▶ **PROBLEM STATEMENT**
Find the number of lines in these records where the word "adsorbate" appears. Reply with that number and nothing more.

Segment Start: GIVEN INFORMATION

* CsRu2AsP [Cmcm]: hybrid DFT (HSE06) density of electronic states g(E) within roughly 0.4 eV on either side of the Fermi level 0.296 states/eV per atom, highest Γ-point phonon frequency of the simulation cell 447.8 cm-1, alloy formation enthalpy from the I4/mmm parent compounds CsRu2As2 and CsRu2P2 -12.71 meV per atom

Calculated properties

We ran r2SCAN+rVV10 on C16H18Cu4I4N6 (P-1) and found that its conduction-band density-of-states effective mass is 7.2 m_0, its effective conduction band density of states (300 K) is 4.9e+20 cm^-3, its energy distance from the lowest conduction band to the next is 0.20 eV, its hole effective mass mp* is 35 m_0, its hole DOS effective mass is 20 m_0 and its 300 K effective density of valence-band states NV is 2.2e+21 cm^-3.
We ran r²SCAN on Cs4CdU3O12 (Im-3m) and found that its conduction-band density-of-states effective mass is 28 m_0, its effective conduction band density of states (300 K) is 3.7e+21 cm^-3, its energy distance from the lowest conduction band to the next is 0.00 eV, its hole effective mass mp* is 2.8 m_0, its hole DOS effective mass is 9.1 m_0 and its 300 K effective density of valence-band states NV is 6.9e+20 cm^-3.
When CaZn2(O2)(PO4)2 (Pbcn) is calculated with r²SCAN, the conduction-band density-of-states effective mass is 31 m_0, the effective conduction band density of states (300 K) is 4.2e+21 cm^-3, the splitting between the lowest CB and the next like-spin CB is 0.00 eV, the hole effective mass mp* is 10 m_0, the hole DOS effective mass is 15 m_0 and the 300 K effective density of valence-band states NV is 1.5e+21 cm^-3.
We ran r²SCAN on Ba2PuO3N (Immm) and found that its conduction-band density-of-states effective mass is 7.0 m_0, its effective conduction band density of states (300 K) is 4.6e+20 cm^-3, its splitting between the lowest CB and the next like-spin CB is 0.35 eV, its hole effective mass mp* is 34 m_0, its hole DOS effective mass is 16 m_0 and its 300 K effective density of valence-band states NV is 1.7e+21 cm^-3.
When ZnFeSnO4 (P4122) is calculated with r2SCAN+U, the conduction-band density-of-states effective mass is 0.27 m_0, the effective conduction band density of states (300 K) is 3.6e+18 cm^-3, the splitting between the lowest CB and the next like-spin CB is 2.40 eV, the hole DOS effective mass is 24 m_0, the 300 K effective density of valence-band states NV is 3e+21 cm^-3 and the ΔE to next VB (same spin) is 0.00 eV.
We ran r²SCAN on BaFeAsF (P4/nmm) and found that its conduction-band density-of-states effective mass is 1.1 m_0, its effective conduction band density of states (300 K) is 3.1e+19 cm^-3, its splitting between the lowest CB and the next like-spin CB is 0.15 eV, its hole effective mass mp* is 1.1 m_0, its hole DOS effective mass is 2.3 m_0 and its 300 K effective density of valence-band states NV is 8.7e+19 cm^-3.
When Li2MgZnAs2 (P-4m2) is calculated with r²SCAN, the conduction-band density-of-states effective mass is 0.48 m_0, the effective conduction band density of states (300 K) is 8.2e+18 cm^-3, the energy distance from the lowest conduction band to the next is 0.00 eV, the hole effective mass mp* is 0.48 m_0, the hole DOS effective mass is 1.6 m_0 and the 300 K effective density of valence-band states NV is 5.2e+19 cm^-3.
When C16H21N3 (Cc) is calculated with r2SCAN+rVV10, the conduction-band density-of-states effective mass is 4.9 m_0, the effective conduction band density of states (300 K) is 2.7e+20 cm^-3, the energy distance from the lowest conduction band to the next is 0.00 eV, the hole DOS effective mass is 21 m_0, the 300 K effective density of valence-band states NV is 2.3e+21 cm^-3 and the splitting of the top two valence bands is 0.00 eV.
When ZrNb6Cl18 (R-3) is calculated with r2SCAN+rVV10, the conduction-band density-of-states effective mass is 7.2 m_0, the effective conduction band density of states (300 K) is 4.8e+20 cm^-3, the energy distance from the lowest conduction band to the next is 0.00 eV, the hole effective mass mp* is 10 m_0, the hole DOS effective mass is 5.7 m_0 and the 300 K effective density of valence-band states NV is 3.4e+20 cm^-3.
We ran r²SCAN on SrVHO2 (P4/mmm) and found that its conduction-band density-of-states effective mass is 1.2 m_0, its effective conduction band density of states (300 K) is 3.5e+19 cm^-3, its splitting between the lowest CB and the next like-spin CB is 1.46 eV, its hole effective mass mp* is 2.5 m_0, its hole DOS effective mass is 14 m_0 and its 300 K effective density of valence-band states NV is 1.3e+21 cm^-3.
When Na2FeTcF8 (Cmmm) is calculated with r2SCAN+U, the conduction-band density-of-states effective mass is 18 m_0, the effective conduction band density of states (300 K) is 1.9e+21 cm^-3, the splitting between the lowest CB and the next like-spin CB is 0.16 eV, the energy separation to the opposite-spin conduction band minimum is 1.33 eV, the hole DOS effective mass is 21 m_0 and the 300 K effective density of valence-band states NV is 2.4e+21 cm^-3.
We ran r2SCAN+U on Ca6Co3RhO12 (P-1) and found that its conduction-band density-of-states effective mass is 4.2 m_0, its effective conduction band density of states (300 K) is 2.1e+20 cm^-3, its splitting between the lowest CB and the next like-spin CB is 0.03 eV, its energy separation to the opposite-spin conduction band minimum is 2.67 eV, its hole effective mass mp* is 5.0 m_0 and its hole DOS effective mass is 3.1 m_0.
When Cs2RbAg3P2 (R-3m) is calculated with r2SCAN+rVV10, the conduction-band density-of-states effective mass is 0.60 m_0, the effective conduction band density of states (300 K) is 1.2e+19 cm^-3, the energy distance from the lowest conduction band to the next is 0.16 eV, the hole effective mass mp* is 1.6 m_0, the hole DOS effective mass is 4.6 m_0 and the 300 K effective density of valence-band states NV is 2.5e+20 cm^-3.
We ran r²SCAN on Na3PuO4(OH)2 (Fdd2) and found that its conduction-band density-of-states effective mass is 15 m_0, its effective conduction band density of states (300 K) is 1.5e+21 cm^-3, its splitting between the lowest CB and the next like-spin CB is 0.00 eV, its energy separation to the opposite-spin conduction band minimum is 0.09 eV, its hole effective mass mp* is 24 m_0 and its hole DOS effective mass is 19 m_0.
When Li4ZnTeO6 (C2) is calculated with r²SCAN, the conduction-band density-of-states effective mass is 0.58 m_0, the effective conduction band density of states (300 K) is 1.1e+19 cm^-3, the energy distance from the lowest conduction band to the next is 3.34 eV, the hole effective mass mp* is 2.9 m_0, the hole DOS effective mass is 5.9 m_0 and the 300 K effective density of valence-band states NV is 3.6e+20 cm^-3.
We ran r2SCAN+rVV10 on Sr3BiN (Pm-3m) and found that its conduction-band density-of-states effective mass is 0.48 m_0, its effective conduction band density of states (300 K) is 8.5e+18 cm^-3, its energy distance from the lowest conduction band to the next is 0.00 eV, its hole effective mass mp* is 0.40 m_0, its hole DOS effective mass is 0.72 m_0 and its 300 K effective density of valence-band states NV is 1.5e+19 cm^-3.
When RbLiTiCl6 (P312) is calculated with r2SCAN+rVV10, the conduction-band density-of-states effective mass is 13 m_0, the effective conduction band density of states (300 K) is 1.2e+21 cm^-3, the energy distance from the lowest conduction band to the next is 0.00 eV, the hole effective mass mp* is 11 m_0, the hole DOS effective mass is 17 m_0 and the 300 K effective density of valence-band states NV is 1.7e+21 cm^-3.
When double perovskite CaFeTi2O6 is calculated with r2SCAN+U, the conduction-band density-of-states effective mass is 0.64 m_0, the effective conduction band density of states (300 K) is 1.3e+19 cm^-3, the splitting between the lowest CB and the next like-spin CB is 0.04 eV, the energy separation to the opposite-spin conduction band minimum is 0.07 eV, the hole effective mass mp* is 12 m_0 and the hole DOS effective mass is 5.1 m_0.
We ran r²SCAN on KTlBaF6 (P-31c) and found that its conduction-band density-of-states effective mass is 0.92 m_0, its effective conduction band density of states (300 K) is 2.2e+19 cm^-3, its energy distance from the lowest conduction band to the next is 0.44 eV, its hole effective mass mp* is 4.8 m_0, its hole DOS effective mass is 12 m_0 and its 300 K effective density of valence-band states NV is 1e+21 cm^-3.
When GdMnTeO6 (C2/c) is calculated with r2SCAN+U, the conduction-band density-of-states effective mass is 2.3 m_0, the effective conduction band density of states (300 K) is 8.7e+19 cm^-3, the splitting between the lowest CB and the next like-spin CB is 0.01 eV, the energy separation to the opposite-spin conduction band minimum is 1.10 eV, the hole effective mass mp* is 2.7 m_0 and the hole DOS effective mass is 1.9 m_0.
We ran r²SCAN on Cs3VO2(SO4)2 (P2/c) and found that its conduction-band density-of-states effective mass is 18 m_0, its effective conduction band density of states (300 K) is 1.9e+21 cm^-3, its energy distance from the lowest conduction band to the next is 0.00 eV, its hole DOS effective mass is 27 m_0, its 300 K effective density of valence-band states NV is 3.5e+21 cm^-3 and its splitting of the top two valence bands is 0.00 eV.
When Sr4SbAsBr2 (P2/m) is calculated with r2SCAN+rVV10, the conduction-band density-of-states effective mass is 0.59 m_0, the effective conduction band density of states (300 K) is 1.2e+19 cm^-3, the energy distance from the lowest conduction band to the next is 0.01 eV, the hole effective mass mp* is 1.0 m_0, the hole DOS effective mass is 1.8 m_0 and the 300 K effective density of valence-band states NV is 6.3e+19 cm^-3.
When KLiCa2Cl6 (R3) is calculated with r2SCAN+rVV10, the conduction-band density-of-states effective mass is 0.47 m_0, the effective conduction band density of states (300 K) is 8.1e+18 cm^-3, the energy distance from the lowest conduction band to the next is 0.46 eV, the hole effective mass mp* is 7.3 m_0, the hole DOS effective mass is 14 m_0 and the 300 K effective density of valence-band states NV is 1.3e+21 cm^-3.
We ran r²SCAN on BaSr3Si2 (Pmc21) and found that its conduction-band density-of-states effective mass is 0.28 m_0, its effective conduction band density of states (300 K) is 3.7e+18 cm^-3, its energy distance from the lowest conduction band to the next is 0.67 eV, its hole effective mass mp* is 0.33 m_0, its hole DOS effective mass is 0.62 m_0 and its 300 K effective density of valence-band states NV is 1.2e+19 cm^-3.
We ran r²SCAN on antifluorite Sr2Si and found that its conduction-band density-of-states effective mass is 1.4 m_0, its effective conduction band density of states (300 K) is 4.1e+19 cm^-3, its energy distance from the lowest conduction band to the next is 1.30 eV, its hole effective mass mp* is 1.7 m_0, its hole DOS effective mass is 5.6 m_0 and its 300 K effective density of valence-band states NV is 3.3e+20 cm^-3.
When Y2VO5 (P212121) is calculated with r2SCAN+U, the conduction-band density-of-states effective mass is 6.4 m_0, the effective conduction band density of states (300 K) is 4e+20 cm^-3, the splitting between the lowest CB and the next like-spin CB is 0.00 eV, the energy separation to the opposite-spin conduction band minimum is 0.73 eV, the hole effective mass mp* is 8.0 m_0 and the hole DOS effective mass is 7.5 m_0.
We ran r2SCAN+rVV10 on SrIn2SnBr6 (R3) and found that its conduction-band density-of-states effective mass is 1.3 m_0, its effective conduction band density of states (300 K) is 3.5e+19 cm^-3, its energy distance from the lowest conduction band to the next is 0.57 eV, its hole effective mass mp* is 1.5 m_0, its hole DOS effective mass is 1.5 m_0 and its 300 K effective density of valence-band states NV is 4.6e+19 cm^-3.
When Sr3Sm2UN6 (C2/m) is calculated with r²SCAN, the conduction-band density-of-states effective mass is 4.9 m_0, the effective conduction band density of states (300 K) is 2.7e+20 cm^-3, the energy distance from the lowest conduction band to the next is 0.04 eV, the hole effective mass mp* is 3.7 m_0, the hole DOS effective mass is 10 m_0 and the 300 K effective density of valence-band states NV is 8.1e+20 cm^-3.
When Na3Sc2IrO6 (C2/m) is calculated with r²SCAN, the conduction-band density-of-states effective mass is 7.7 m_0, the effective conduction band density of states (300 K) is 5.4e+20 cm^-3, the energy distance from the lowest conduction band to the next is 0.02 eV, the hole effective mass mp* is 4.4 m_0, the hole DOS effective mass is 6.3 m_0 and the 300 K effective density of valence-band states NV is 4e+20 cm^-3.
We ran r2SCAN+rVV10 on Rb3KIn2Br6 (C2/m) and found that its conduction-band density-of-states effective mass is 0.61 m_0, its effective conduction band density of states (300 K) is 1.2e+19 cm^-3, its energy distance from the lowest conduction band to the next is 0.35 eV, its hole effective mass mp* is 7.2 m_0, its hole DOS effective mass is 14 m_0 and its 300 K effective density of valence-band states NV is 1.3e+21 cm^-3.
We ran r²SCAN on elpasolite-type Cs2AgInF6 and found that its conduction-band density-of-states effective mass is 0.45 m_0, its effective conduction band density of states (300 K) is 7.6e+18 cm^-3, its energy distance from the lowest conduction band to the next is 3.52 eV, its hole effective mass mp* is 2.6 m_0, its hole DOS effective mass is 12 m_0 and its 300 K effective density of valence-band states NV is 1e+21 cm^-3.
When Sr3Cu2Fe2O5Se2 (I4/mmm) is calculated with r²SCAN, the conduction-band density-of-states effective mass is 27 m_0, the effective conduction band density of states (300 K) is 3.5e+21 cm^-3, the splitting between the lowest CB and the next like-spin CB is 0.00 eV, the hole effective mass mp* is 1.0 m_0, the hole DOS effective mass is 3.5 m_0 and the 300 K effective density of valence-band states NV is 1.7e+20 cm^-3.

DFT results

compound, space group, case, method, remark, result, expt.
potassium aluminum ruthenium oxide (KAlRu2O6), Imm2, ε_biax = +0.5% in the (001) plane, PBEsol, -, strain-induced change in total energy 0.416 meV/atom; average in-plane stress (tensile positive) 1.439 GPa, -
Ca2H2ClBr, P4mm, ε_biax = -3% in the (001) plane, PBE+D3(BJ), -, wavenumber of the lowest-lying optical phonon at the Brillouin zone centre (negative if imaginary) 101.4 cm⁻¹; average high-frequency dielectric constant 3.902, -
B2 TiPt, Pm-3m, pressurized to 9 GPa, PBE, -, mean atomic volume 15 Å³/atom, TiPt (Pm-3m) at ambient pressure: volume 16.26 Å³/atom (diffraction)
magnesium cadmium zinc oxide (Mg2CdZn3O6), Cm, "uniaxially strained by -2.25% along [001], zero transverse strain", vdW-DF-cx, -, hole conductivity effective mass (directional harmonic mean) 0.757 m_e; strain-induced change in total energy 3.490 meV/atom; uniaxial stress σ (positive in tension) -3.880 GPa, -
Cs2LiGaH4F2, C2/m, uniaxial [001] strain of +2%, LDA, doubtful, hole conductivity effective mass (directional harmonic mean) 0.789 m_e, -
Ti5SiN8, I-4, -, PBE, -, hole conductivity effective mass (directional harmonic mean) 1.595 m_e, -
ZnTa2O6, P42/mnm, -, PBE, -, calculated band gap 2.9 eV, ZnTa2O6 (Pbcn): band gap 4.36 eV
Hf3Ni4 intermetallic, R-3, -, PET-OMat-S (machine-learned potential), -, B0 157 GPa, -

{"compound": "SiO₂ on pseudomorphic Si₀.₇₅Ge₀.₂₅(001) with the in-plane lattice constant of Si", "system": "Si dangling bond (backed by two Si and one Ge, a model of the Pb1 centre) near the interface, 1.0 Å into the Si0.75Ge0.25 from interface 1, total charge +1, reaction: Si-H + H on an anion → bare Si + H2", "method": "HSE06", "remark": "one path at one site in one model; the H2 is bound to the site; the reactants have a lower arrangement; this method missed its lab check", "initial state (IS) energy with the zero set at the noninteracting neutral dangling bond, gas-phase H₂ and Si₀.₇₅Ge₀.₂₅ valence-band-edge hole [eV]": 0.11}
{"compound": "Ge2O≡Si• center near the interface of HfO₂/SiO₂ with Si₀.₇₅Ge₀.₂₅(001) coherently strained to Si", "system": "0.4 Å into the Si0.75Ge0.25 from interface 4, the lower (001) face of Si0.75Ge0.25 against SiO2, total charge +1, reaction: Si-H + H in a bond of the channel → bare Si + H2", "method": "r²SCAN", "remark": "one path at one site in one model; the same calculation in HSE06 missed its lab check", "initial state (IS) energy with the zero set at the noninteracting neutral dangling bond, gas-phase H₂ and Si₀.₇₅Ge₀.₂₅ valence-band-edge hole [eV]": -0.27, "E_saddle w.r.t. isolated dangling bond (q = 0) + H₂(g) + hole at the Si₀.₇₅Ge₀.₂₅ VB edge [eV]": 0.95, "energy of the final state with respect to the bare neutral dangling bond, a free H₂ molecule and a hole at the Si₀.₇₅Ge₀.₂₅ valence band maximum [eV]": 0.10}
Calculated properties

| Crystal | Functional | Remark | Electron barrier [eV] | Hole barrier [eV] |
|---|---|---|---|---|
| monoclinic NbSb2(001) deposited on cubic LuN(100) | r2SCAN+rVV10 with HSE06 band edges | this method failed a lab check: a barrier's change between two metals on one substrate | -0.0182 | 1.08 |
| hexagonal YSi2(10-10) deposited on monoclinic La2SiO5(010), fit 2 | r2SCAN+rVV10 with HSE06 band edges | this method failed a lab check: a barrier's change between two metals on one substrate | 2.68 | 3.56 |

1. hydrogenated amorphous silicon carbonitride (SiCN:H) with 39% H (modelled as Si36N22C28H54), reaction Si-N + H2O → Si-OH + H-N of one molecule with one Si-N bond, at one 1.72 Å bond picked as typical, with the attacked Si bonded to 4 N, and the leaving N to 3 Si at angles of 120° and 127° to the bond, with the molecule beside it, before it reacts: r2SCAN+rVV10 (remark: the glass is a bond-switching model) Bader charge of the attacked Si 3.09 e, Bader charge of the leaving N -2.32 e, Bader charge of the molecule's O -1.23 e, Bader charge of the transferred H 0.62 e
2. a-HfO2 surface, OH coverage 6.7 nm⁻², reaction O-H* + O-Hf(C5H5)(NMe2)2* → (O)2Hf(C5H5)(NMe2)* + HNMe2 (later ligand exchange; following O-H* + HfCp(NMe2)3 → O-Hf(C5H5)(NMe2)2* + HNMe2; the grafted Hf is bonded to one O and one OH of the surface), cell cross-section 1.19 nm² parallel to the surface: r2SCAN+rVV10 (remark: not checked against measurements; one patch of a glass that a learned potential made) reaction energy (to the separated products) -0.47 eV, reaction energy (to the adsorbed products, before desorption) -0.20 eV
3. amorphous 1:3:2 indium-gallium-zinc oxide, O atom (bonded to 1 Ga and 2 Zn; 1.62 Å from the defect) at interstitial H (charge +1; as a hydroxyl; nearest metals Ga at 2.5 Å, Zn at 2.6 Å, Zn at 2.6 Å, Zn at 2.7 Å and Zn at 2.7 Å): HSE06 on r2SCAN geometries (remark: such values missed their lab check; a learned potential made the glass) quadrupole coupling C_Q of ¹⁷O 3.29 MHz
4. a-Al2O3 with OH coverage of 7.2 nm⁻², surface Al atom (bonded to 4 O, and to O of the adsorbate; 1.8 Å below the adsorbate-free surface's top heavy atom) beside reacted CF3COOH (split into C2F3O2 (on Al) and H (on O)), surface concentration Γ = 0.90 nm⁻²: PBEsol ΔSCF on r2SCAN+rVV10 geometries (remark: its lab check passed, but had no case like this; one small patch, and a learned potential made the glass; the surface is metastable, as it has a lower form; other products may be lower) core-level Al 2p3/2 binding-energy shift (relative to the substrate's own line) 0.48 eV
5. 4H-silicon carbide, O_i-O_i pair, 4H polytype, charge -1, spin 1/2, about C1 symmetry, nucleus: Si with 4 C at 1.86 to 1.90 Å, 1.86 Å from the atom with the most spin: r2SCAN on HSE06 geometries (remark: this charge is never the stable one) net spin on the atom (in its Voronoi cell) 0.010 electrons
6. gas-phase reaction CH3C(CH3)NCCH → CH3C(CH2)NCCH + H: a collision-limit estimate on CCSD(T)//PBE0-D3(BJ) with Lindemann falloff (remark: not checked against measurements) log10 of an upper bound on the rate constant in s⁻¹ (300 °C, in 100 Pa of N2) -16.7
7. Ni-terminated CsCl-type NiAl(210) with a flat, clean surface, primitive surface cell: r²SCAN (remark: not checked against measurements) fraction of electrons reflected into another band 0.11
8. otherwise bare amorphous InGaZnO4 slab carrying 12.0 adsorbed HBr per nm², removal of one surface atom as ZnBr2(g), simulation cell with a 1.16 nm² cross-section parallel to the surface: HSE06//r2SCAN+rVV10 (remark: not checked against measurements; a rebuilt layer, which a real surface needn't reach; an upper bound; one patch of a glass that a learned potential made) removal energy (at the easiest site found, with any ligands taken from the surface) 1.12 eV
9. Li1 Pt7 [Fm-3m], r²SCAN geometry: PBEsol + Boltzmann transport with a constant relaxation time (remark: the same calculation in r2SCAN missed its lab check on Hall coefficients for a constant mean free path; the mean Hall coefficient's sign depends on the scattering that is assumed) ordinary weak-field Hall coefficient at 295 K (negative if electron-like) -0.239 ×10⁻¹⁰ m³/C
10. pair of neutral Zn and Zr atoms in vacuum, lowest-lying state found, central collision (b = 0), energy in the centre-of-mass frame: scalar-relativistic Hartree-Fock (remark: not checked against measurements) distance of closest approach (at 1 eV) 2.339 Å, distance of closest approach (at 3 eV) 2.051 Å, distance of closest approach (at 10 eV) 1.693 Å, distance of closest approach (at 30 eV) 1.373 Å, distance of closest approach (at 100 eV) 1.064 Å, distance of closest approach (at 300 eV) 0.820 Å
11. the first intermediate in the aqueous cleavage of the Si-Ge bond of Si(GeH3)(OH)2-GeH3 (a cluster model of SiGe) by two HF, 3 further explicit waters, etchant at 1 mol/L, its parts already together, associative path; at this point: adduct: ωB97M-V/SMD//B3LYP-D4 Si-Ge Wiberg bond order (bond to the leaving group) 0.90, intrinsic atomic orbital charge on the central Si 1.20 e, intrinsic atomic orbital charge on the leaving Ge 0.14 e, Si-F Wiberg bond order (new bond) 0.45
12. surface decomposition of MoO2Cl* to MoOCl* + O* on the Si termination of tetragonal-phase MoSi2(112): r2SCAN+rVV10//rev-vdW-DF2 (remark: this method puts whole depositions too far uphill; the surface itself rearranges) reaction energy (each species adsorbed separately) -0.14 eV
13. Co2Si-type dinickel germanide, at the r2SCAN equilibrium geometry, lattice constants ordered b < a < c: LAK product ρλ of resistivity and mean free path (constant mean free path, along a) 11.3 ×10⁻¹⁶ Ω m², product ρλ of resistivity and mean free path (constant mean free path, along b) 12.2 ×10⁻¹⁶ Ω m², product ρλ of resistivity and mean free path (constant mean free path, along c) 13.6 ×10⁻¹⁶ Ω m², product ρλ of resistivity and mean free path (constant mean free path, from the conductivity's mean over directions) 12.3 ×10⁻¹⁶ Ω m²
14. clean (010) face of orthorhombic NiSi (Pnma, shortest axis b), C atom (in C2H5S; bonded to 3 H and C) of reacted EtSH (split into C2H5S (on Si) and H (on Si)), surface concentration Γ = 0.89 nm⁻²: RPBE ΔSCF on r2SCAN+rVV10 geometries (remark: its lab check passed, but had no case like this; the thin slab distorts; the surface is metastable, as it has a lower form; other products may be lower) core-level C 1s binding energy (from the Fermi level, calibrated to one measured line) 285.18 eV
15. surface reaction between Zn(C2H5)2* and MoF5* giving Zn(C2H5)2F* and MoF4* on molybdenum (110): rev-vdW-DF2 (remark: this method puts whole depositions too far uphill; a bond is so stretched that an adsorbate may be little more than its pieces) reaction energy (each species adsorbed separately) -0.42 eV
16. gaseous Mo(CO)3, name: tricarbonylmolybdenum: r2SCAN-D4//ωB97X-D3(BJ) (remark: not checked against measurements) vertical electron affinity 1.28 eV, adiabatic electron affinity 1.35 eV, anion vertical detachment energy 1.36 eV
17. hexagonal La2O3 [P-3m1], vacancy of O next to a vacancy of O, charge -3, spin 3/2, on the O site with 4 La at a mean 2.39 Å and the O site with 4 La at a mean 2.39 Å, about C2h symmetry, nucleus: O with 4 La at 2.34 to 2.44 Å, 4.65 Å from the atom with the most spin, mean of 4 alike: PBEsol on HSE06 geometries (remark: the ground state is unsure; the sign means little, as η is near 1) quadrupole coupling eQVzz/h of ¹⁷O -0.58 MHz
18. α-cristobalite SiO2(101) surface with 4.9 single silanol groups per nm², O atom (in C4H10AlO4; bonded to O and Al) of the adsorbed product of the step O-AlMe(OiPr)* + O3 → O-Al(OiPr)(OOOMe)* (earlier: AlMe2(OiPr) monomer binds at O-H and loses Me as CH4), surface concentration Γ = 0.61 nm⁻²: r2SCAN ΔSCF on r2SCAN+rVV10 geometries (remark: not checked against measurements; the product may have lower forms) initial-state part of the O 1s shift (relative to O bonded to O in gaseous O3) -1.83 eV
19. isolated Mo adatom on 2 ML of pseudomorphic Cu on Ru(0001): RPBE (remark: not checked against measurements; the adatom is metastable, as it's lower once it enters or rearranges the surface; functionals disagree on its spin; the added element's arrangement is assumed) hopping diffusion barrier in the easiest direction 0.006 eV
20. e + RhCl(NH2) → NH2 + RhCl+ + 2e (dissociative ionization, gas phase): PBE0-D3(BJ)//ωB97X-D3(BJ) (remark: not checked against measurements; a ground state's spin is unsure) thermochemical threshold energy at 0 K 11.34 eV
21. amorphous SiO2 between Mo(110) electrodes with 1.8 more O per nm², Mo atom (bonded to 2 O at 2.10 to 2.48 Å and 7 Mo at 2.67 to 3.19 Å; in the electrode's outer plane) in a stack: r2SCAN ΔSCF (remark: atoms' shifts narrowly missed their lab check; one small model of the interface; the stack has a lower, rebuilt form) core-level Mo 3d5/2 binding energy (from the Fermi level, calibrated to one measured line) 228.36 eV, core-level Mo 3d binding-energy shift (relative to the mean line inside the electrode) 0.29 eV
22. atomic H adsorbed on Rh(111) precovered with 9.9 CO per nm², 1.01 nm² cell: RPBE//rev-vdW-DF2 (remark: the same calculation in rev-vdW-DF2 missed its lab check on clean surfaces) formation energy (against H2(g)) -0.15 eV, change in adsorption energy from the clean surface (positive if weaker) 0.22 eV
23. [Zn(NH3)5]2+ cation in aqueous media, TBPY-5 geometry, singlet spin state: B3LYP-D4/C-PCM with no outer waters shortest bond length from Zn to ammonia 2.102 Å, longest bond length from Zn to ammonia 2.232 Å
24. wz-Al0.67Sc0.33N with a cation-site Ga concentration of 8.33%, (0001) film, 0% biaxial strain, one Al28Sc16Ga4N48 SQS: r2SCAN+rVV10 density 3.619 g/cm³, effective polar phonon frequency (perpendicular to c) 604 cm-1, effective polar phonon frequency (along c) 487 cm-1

Segment End: GIVEN INFORMATION

▶ **EXERCISE OUTPUT**
2